“Back to back / Double plat / I did what you won’t / Men lie women lie / Numbers don’t…” –Jay-Z, “Reminder.”
In early January, Kid Cudi took to Twitter and essentially threatened to launch a jihad against his record label because he didn’t see a proper correlation between his YouTube/VEVO views and his plays on terrestrial radio.
King Wizard 3.4 million views on Vevo, Just What I Am has 4.3 million and my shit is not on regular rotation on radio. Hmmm.
— Scott Mescudi (@ducidni) January 8, 2013" alt="">
Trinidad James got 4.1 million views on his hit (rightfully so), and I hear that jam EVERYWHERE.Wheres my fuckin spins???
— Scott Mescudi (@ducidni) January 8, 2013" alt="">
Im talkin numbers. Im talkin stats.
— Scott Mescudi (@ducidni) January 8, 2013
And in December of 2012, during a periodic audit, Google reportedly deleted 2 billion views from Sony Music Entertainment and Universal Music Group’s YouTube channels. Why is any of this important? I think we live in a culture infatuated with numbers. I’m not talking specifically about Hip Hop, but Popular American culture—and particularly music—in general. The rise of sabermetrics, Google Analytics, and the popularity of books such as Freakonomics have created a climate where even casual followers can dig deep into the numbers at a granular level. Recently, when talking to a publicist that also trades in Hip Hop, we had a friendly disagreement over placing their client on HipHopDX. The civil back and forth ended when I was told, “That’s cool. You guys are still behind AllHipHop with that Alexa rating.” Just in case you’re wondering, Alexa provides traffic data and rankings for thousands of websites, Hip Hop or otherwise, throughout the world.
As much as numerical analysis has spread throughout every aspect of pop culture; the music industry is still lagging behind. This shouldn’t come as a surprise. Major labels, and the industry as a whole, have been embarrassingly slow adapting to formerly groundbreaking technology such as printed sheet music, compact discs and mp3 technology, to name a few. After decades of price gouging consumers, that slow adaptation was one of the reasons people like Shawn Fanning of Napster and Apple’s Steve Jobs stole the record industry’s business from right under their nose.
What does all or any of this have to do with Hip Hop? For the better part of two decades, people like 50 Cent, Jay-Z and Sean Combs have been telling us to equate wealth and sales figures with talent and skill. And Hip Hop listeners have been blindly following this logic. I’m just as guilty as any other Hip Hop fan. I can’t sit here and pretend that HipHopDX doesn’t run a weekly SoundScan tally as well as an annual list of the artists that earned platinum and gold plaques. I think there’s certainly a correlation between all of these elements. But as platinum-selling artists Vanilla Ice and Ying Yang Twinz prove, popularity doesn’t equal talent. Given the above statements, maybe it’s time for a change in how we measure artist’s commercial success.
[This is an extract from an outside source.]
0.4679, 0.9056], ["O", 0.619, 0.7514, 0.9134], ["O", 0.2176, 0.7081, 0.718], ["O", 0.0409, 0.0517, 0.6162], ["O", 0.464, 0.5355, 0.7752], ["O", 0.3522, 0.1695, 0.6157], ["O", 0.6534, 0.9565, 0.8306], ["O", 0.4376, 0.6987, 0.8637], ["O", 0.6613, 0.3033, 0.6165], ["Ca", 0.6148, 0.8434, 0.7479], ["O", 0.6399, 0.2162, 0.6749], ["O", 0.9792, 0.9095, 0.6729], ["Ca", 0.8786, 0.4252, 0.7679], ["O", 0.559, 0.004, 0.9645], ["O", 0.3369, 0.9267, 0.6712], ["Ca", 0.7632, 0.4472, 0.6992], ["O", 0.2396, 0.0617, 0.9143], ["O", 0.2529, 0.4948, 0.8251], ["O", 0.8571, 0.3356, 0.7248], ["La", 0.5293, 0.6653, 0.6419], ["O", 0.7968, 0.5703, 0.779], ["O", 0.9639, 0.7723, 0.9186], ["La", 0.0899, 0.4547, 0.7113], ["La", 0.4442, 0.108, 0.7048], ["La", 0.5785, 0.0646, 0.795], ["O", 0.1095, 0.5264, 0.7633], ["O", 0.6204, 0.5462, 0.8274], ["La", 0.1889, 0.9985, 0.6411], ["O", 0.8668, 0.1932, 0.9577], ["La", 0.8663, 0.032, 0.8597], ["O", 0.1268, 0.5533, 0.9088], ["O", 0.4809, 0.0977, 0.8334], ["O", 0.2706, 0.3956, 0.897], ["O", 0.9831, 0.2163, 0.6764], ["Ca", 0.7514, 0.7654, 0.6939], ["O", 0.0702, 0.8283, 0.7929], ["O", 0.8679, 0.6709, 0.7175], ["La", 0.7298, 0.6466, 0.9375], ["O", 0.4927, 0.3021, 0.7353], ["La", 0.7035, 0.9882, 0.9292], ["Ca", 0.0574, 0.6601, 0.9416], ["O", 0.7062, 0.8163, 0.6145], ["La", 0.1705, 0.6159, 0.6363], ["Ca", 0.8448, 0.3318, 0.6411], ["La", 0.8989, 0.8009, 0.7588], ["Ca", 0.5663, 0.0347, 0.6406], ["La", 0.229, 0.4161, 0.7813], ["O", 0.6123, 0.5235, 0.6763], ["O", 0.1817, 0.3102, 0.9568], ["Ca", 0.2559, 0.031, 0.8187], ["O", 0.7119, 0.0936, 0.885], ["O", 0.1518, 0.9571, 0.7293], ["Ca", 0.4281, 0.7929, 0.695], ["O", 0.2186, 0.8245, 0.8561], ["O", 0.5037, 0.5178, 0.9605], ["La", 0.8821, 0.6727, 0.8233], ["O", 0.9994, 0.2873, 0.8624], ["O", 0.9706, 0.5073, 0.6137], ["O", 0.7857, 0.1318, 0.6172], ["O", 0.4029, 0.1851, 0.9645], ["La", 0.2376, 0.7881, 0.7643], ["O", 0.1667, 0.4123, 0.614], ["La", 0.6002, 0.6188, 0.8726], ["La", 0.4304, 0.4513, 0.7097], ["La", 0.3609, 0.9764, 0.9422], ["Ca", 0.2121, 0.3031, 0.8512], ["La", 0.5376, 0.7157, 0.8116], ["O", 0.4428, 0.8079, 0.7816], ["La", 0.1594, 0.581, 0.8582], ["O", 0.2922, 0.5292, 0.6734], ["O", 0.389, 0.7211, 0.6148], ["O", 0.8692, 0.5988, 0.9679], ["La", 0.076, 0.7707, 0.694], ["La", 0.0623, 0.0972, 0.7055], ["O", 0.7857, 0.862, 0.9648], ["Ca", 0.0328, 0.9747, 0.9414], ["O", 0.9342, 0.5311, 0.8469], ["O", 0.639, 0.9086, 0.6671], ["O", 0.1697, 0.8158, 0.6159], ["O", 0.5456, 0.9869, 0.7242], ["Ca", 0.1914, 0.3115, 0.6492], ["O", 0.3021, 0.2135, 0.6774], ["O", 0.297, 0.2481, 0.7985], ["Ca", 0.2826, 0.1484, 0.7576], ["O", 0.7369, 0.8179, 0.7839], ["O", 0.8391, 0.954, 0.7252], ["La", 0.0381, 0.3007, 0.916]]}, "structure_after_r2scan": {"lattice_angstrom": [[9.567, 5.524, 0.0], [-9.567, 5.524, 0.0], [0.0, 0.0, 48.602]], "sites_fractional": [["Ga", 0.9921, 0.4925, 0.5771], ["Ga", 0.1611, 0.8262, 0.5782], ["Ga", 0.0039, 0.015, 0.579], ["Ga", 0.1676, 0.3471, 0.5797], ["Ga", 0.3385, 0.6729, 0.5784], ["Ga", 0.3353, 0.1678, 0.5783], ["Ga", 0.4957, 0.494, 0.5771], ["Ga", 0.6715, 0.8313, 0.5783], ["Ga", 0.5001, 0.0009, 0.5692], ["Ga", 0.6629, 0.3339, 0.5793], ["Ga", 0.8326, 0.6684, 0.5711], ["Ga", 0.8212, 0.1594, 0.5801], ["N", 0.1648, 0.6621, 0.5647], ["N", 0.3279, 0.9947, 0.564], ["N", 0.1725, 0.1777, 0.5652], ["N", 0.3363, 0.5073, 0.5639], ["N", 0.5062, 0.8358, 0.5636], ["N", 0.4987, 0.3306, 0.5636], ["N", 0.6632, 0.6625, 0.5633], ["N", 0.8327, 0.0005, 0.5646], ["N", 0.6651, 0.1702, 0.5632], ["N", 0.8295, 0.5, 0.5635], ["N", 1.0, 0.8403, 0.565], ["N", 0.9909, 0.3251, 0.5648], ["Ga", 0.1667, 0.6656, 0.5246], ["Ga", 0.3308, 0.9999, 0.5234], ["Ga", 0.1679, 0.1695, 0.5251], ["Ga", 0.333, 0.5003, 0.5244], ["Ga", 0.5007, 0.8313, 0.5233], ["Ga", 0.5001, 0.333, 0.5242], ["Ga", 0.6645, 0.6657, 0.5233], ["Ga", 0.8336, 0.0008, 0.5248], ["Ga", 0.6694, 0.1697, 0.5233], ["Ga", 0.8326, 0.4984, 0.5235], ["Ga", 0.0013, 0.8363, 0.524], ["Ga", 0.999, 0.3312, 0.5249], ["N", 0.0, 0.5, 0.5107], ["N", 0.1667, 0.8333, 0.5107], ["N", 0.0, 0.0, 0.5107], ["N", 0.1667, 0.3333, 0.5107], ["N", 0.3333, 0.6667, 0.5107], ["N", 0.3333, 0.1667, 0.5107], ["N", 0.5, 0.5, 0.5107], ["N", 0.6667, 0.8333, 0.5107], ["N", 0.5, 0.0, 0.5107], ["N", 0.6667, 0.3333, 0.5107], ["N", 0.8333, 0.6667, 0.5107], ["N", 0.8333, 0.1667, 0.5107], ["Ga", 0.0, 0.5, 0.4704], ["Ga", 0.1667, 0.8333, 0.4704], ["Ga", 0.0, 0.0, 0.4704], ["Ga", 0.1667, 0.3333, 0.4704], ["Ga", 0.3333, 0.6667, 0.4704], ["Ga", 0.3333, 0.1667, 0.4704], ["Ga", 0.5, 0.5, 0.4704], ["Ga", 0.6667, 0.8333, 0.4704], ["Ga", 0.5, 0.0, 0.4704], ["Ga", 0.6667, 0.3333, 0.4704], ["Ga", 0.8333, 0.6667, 0.4704], ["Ga", 0.8333, 0.1667, 0.4704], ["N", 0.1667, 0.6667, 0.4573], ["N", 0.3333, 1.0, 0.4573], ["N", 0.1667, 0.1667, 0.4573], ["N", 0.3333, 0.5, 0.4573], ["N", 0.5, 0.8333, 0.4573], ["N", 0.5, 0.3333, 0.4573], ["N", 0.6667, 0.6667, 0.4573], ["N", 0.8333, 1.0, 0.4573], ["N", 0.6667, 0.1667, 0.4573], ["N", 0.8333, 0.5, 0.4573], ["N", 0.0, 0.8333, 0.4573], ["N", 1.0, 0.3333, 0.4573], ["Ga", 0.1667, 0.6667, 0.417], ["Ga", 0.3333, 1.0, 0.417], ["Ga", 0.1667, 0.1667, 0.417], ["Ga", 0.3333, 0.5, 0.417], ["Ga", 0.5, 0.8333, 0.417], ["Ga", 0.5, 0.3333, 0.417], ["Ga", 0.6667, 0.6667, 0.417], ["Ga", 0.8333, 1.0, 0.417], ["Ga", 0.6667, 0.1667, 0.417], ["Ga", 0.8333, 0.5, 0.417], ["Ga", 0.0, 0.8333, 0.417], ["Ga", 1.0, 0.3333, 0.417], ["N", 0.0, 0.5, 0.4038], ["N", 0.1667, 0.8333, 0.4038], ["N", 0.0, 0.0, 0.4038], ["N", 0.1667, 0.3333, 0.4038], ["N", 0.3333, 0.6667, 0.4038], ["N", 0.3333, 0.1667, 0.4038], ["N", 0.5, 0.5, 0.4038], ["N", 0.6667, 0.8333, 0.4038], ["N", 0.5, 0.0, 0.4038], ["N", 0.6667, 0.3333, 0.4038], ["N", 0.8333, 0.6667, 0.4038], ["N", 0.8333, 0.1667, 0.4038], ["Ga", 0.0, 0.5, 0.3635], ["Ga", 0.1667, 0.8333, 0.3635], ["Ga", 0.0, 0.0, 0.3635], ["Ga", 0.1667, 0.3333, 0.3635], ["Ga", 0.3333, 0.6667, 0.3635], ["Ga", 0.3333, 0.1667, 0.3635], ["Ga", 0.5, 0.5, 0.3635], ["Ga", 0.6667, 0.8333, 0.3635], ["Ga", 0.5, 0.0, 0.3635], ["Ga", 0.6667, 0.3333, 0.3635], ["Ga", 0.8333, 0.6667, 0.3635], ["Ga", 0.8333, 0.1667, 0.3635], ["N", 0.1667, 0.6667, 0.3504], ["N", 0.3333, 1.0, 0.3504], ["N", 0.1667, 0.1667, 0.3504], ["N", 0.3333, 0.5, 0.3504], ["N", 0.5, 0.8333, 0.3504], ["N", 0.5, 0.3333, 0.3504], ["N", 0.6667, 0.6667, 0.3504], ["N", 0.8333, 1.0, 0.3504], ["N", 0.6667, 0.1667, 0.3504], ["N", 0.8333, 0.5, 0.3504], ["N", 0.0, 0.8333, 0.3504], ["N", 1.0, 0.3333, 0.3504], ["H", 0.3333, 1.0, 0.3294], ["H", 0.1667, 0.1667, 0.3294], ["H", 0.3333, 0.5, 0.3294], ["H", 0.5, 0.8333, 0.3294], ["H", 0.6667, 0.6667, 0.3294], ["H", 0.6667, 0.1667, 0.3294], ["H", 0.8333, 0.5, 0.3294], ["H", 0.0, 0.8333, 0.3294], ["H", 1.0, 0.3333, 0.3294], ["Ga", 0.0, 0.4991, 0.0071], ["Ga", 0.1601, 0.8356, 0.001], ["Ga", 0.9952, 0.9975, 0.0076], ["Ga", 0.1677, 0.3301, 0.994], ["Ga", 0.3262, 0.6686, 0.9967], ["Ga", 0.3407, 0.167, 0.9996], ["Ga", 0.4952, 0.503, 0.9978], ["Ga", 0.6805, 0.8351, 0.9976], ["Ga", 0.5082, 0.9977, 0.9998], ["Ga", 0.6649, 0.3336, 0.0058], ["Ga", 0.8324, 0.6561, 0.0003], ["Ga", 0.8356, 0.1716, 0.9942], ["N", 0.1628, 0.6702, 0.0142], ["N", 0.3368, 0.9971, 0.013], ["N", 0.1692, 0.1652, 0.012], ["N", 0.3259, 0.4992, 0.0111], ["N", 0.5044, 0.8266, 0.0116], ["N", 0.5007, 0.3388, 0.0137], ["N", 0.6679, 0.6635, 0.0124], ["N", 0.8334, 0.0089, 0.0136], ["N", 0.6718, 0.1694, 0.0128], ["N", 0.8326, 0.4939, 0.0167], ["N", 0.991, 0.8282, 0.0151], ["N", 0.0032, 0.332, 0.0112], ["Ga", 0.1686, 0.6687, 0.0541], ["Ga", 0.3346, 0.9999, 0.0529], ["Ga", 0.1691, 0.1691, 0.0531], ["Ga", 0.3317, 0.5001, 0.0515], ["Ga", 0.5004, 0.831, 0.052], ["Ga", 0.4992, 0.3351, 0.0538], ["Ga", 0.6661, 0.6662, 0.0524], ["Ga", 0.8304, 0.0008, 0.0536], ["Ga", 0.6679, 0.1657, 0.0532], ["Ga", 0.833, 0.5002, 0.0559], ["Ga", 0.9988, 0.8312, 0.0547], ["Ga", 0.0005, 0.3301, 0.0525], ["N", 0.0, 0.5, 0.0666], ["N", 0.1667, 0.8333, 0.0666], ["N", 0.0, 0.0, 0.0666], ["N", 0.1667, 0.3333, 0.0666], ["N", 0.3333, 0.6667, 0.0666], ["N", 0.3333, 0.1667, 0.0666], ["N", 0.5, 0.5, 0.0666], ["N", 0.6667, 0.8333, 0.0666], ["N", 0.5, 0.0, 0.0666], ["N", 0.6667, 0.3333, 0.0666], ["N", 0.8333, 0.6667, 0.0666], ["N", 0.8333, 0.1667, 0.0666], ["Ga", 0.0, 0.5, 0.1069], ["Ga", 0.1667, 0.8333, 0.1069], ["Ga", 0.0, 0.0, 0.1069], ["Ga", 0.1667, 0.3333, 0.1069], ["Ga", 0.3333, 0.6667, 0.1069], ["Ga", 0.3333, 0.1667, 0.1069], ["Ga", 0.5, 0.5, 0.1069], ["Ga", 0.6667, 0.8333, 0.1069], ["Ga", 0.5, 0.0, 0.1069], ["Ga", 0.6667, 0.3333, 0.1069], ["Ga", 0.8333, 0.6667, 0.1069], ["Ga", 0.8333, 0.1667, 0.1069], ["N", 0.1667, 0.6667, 0.12], ["N", 0.3333, 1.0, 0.12], ["N", 0.1667, 0.1667, 0.12], ["N", 0.3333, 0.5, 0.12], ["N", 0.5, 0.8333, 0.12], ["N", 0.5, 0.3333, 0.12], ["N", 0.6667, 0.6667, 0.12], ["N", 0.8333, 1.0, 0.12], ["N", 0.6667, 0.1667, 0.12], ["N", 0.8333, 0.5, 0.12], ["N", 0.0, 0.8333, 0.12], ["N", 1.0, 0.3333, 0.12], ["Ga", 0.1667, 0.6667, 0.1603], ["Ga", 0.3333, 1.0, 0.1603], ["Ga", 0.1667, 0.1667, 0.1603], ["Ga", 0.3333, 0.5,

Analyzing Sony And Universal’s “Fake” YouTube Views
Google’s December audit of their YouTube views is just the latest in many cases where listeners feel major labels are skewing the numbers. We’re bombarded by press releases about the billions of YouTube views accumulated by artists like Lady Gaga and Justin Bieber. I feel this trickles down to Hip Hop. Sometimes high profile artists representing different genres are genuinely drawn to work with each other. Kid Cudi’s 2009 effort featured truly organic collaborations with Indie Rockers MGMT and Ratatat. But more often than not, as artists hope to crossover into other markets and expand their reach, we see artists like Nicki Minaj and Big Sean working with Justin Bieber. I get the impression that this perpetuates itself. And media outlets ultimately cover these numbers-based offerings as opposed to finding material reflective of their audience’s tastes. And we’re no exception. Artists want sales, and we want and need pageviews.
As it turns out, this YouTube story may not be much of a story at all.
“The company recently decided to remove view counts for videos that are no longer live on the channel, or so-called ‘dead videos,’” offers Alex Pham of Billboard, in a comprehensive article that cites YouTube, anonymous music industry executives and Music analytics company, Next Big Sound.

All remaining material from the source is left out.